I have one data frame of around 2.5 million records. I also have a dictionary of around 10,000 records. Now, I have a scenario, where I have to loop through every record of the data frame and compare values of one column which is a list of values with another list which is a part of the dictionary and get the first two values out of it(except the values which current list has).
Now, this is below dummy data.
# originally this dictionary has around 10,000 records
temp = {
0: {
'AT_1': ['AN_1_2', 'AN_1_0', 'AN_1_1', 'AN_1_3'],
'AT_2': ['AN_2_1'],
'AT_3': ['AN_3_0', 'AN_3_1']
},
1: {
'AT_1': ['AN_1_1', 'AN_1_0'],
'AT_2': ['AN_2_0', 'AN_2_1'],
'AT_3': ['AN_3_1']
}
}
# originally this dataframe has around 2.5 million records
Name Group Points Subpoints Additional_Points
x 0.0 AT_1 [AN_1_0] NaN
y 1.0 AT_2 [AN_2_0, AN_2_1] NaN
z 1.0 AT_1 [AN_1_1] NaN
w 0.0 AT_1 NaN NaN
And, output should be like this:
# compare each row of value with dictionary on basis of 'Group' and 'Points', then take the first two values except the values present in 'Subpoints'.
Name Group Points Subpoints Additional_Points
x 0.0 AT_1 [AN_1_0] [AN_1_2, AN_1_1]
y 1.0 AT_2 [AN_2_0, AN_2_1] []
z 1.0 AT_1 [AN_1_1] [AN_1_0]
w 0.0 AT_1 NaN NaN
Now, this is piece of code I am using, which is working fine.

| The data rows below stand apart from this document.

Calculations on S-site P (P_S) (site 2 of 6) in Cd3Zn5S6Te2 (P3m1, No. 156) (on 1 of 18 sublattice sites) with LDA (remark: doubtful: it includes the strain energy of another functional's geometry) yield a substitution energy of 2.03 eV.
With LAK, we obtain for Sn substituting for Al in BeAl2SiN4 (I-42m) (1 in 16) (remark: doubtful: it includes the strain energy of another functional's geometry) a substitution energy of 6.87 eV.
Calculations on Ag-site Co (Co_Ag) in AgZn2GaO4 (I-42m, No. 121) (on 1 of 4 sublattice sites) with SCAN+rVV10 (remark: doubtful: it includes the strain energy of another functional's geometry) yield a substitution energy of -0.57 eV.
Calculations on Al substituting for Mg in MgYRh (Pnma) (1 in 8) with PBEsol yield a substitution energy of -0.80 eV.
With r²SCAN+SOC, we obtain for C-site P (P_C) (next to 3 Ta and 3 Ti) in Ti2TaAlC2 (P-3m1, No. 164) (on 1 of 16 sublattice sites) (remark: doubtful) a substitution energy of 1.99 eV.
With r²SCAN, we obtain for Sb substituting for Se in HfPtS2Se2 (P-3m1) (1 in 8) (remark: doubtful: it includes the strain energy of another functional's geometry) a substitution energy of 1.01 eV.
Calculations on Cs substituting for Fr in FrScSe2 (P63/mmc) (1 in 8) with BEEF-vdW (remark: doubtful: it includes the strain energy of another functional's geometry) yield a substitution energy of -0.22 eV.
With LAK, we obtain for Ba substituting for Cs in Cs2AgAuTe2 (P-6m2) (1 in 8) (remark: doubtful: it includes the strain energy of another functional's geometry) a substitution energy of -0.17 eV.
Calculations on Sc-site Lu (Lu_Sc) (12-fold site) in Sc3Zn9Al2 (C2/m, No. 12) (on 1 of 6 sublattice sites) with r²SCAN+rVV10+SOC (remark: doubtful: it includes the strain energy of another functional's geometry) yield a substitution energy of -0.13 eV.
With PET-OMat-S (machine-learned potential), we obtain for Bi-site Re (Re_Bi) in anti-ThCr2Si2-type La2BiO2 (on 1 of 5 sublattice sites) a substitution energy of 5.31 eV.
With revTPSS, we obtain for Re substituting for Al in CuAlTe2 (I-42d) (1 in 8) (remark: doubtful: it includes the strain energy of another functional's geometry) a substitution energy of 4.19 eV.
With LDA, we obtain for Pb-site Ga (Ga_Pb) (next to 1 S and 5 Te) in Pb6STe5 (P-1, No. 2) (on 1 of 12 sublattice sites) (remark: doubtful: it includes the strain energy of another functional's geometry) a substitution energy of 0.86 eV.
With PBEsol, we obtain for As-site P (P_As) in Sr2As (I4/mmm, No. 139) (on 1 of 10 sublattice sites) a substitution energy of 0.22 eV.
With LDA, we obtain for Zn-site vanadium (site 1 of 3) in Cd3HgZn3Te7 (R3m, No. 160) (on 1 of 9 sublattice sites) (remark: doubtful: it includes the strain energy of another functional's geometry) a substitution energy of 1.60 eV.
Calculations on P-site O (O_P) (site 2 of 4) in In4GaP4Sb (Cm, No. 8) (on 1 of 12 sublattice sites) with optB88-vdW (remark: doubtful: it includes the strain energy of another functional's geometry) yield a substitution energy of -1.27 eV.
Calculations on S-site Se (Se_S) (6-fold site) in Sc6ZrS8 (Fm-3m, No. 225) (on 1 of 32 sublattice sites) with HSE06 (remark: doubtful) yield a substitution energy of 0.65 eV.
With SOGGA11, we obtain for Np-site Ca (Ca_Np) in NpSn3 (P4/mmm, No. 123) (on 1 of 8 sublattice sites) (remark: doubtful: it includes the strain energy of another functional's geometry) a substitution energy of -2.35 eV.
With r²SCAN+D3(BJ), we obtain for In-site Cd (Cd_In) in Bi2Te3-type In2Te3 (R-3m, No. 166) (on 1 of 14 sublattice sites) a substitution energy of 0.44 eV.
With PBEsol, we obtain for Ag-site Cd (Cd_Ag) in Mg4Pt2Ag (R-3m, No. 166) (on 1 of 4 sublattice sites) a substitution energy of 0.09 eV.
Calculations on In-site Ge (Ge_In) (site 2 of 2) in In2GaAl3P6 (Pm, No. 6) (on 1 of 4 sublattice sites) with PBEsol yield a substitution energy of 0.96 eV.
With PBEsol, we obtain for Pb substituting for Nb in NbRh (P4/mmm) (1 in 16) (remark: doubtful) a substitution energy of 0.98 eV.
With PBEsol+D3(BJ), we obtain for Hg substituting for Ga (site 3 of 3) in Ga7P3As4 (R3) (1 in 14) a substitution energy of 1.70 eV.
Calculations on Co-site Ni (Ni_Co) in Nb2Cr3Co (R-3m, No. 166) (on 1 of 4 sublattice sites) with HSE06 (remark: doubtful: a missing or small moment may come from starting with too little spin, or none) yield a substitution energy of -0.64 eV.
With r²SCAN+D3(BJ), we obtain for In-site Zn (Zn_In) (11-fold site) in Cu2In3 (P-3m1, No. 164) (on 1 of 18 sublattice sites) a substitution energy of -0.10 eV.
With r²SCAN, we obtain for Sn-site Ir (Ir_Sn) in alpha-SnS (Pnma, No. 62) (on 1 of 16 sublattice sites) a substitution energy of 2.38 eV.
With optB88-vdW, we obtain for S-site Se (Se_S) in Sc3Te2S2 (P-1, No. 2) (on 1 of 10 sublattice sites) (remark: doubtful: it includes the strain energy of another functional's geometry) a substitution energy of 0.74 eV.
With r²SCAN, we obtain for Si-site As (As_Si) in ilmenite-type ZnSiO3 (on 1 of 8 sublattice sites) a substitution energy of 6.62 eV.
Calculations on F-site Br (Br_F) (next to 2 Cd) in Rb2MgCdF6 (P4/mmm, No. 123) (on 1 of 18 sublattice sites) with HSE06 yield a substitution energy of 3.25 eV.
With AM05, we obtain for Hf-site Mo (Mo_Hf) (3-fold site) in Hf5Co2Sb (Fmmm, No. 69) (on 1 of 20 sublattice sites) (remark: doubtful: it includes the strain energy of another functional's geometry) a substitution energy of 1.16 eV.
Calculations on Sr-site Ca (Ca_Sr) in SrPd2Al (R-3m, No. 166) (on 1 of 8 sublattice sites) with PBEsol yield a substitution energy of 0.03 eV.
Calculations on Ga-site Sn (Sn_Ga) (site 1 of 2) in CaGa4O7 (C2/c, No. 15) (on 1 of 8 sublattice sites) with r²SCAN+rVV10 (remark: doubtful: it includes the strain energy of another functional's geometry) yield a substitution energy of 2.68 eV.
Calculations on Li substituting for Rh in B2 RhAl (Pm-3m) (1 in 32) with r²SCAN (remark: doubtful) yield a substitution energy of 1.72 eV.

But it is very much slow for 2.5 million records.
people['Additional_Points'] = people.apply(lambda x: [i for i in temp[x['Group']][x['Points']] if i not in x['Subpoints']][:2] if x.notna()['Subpoints'] else np.nan, axis=1)
Kindly let me know if there is any way to make this whole operation faster.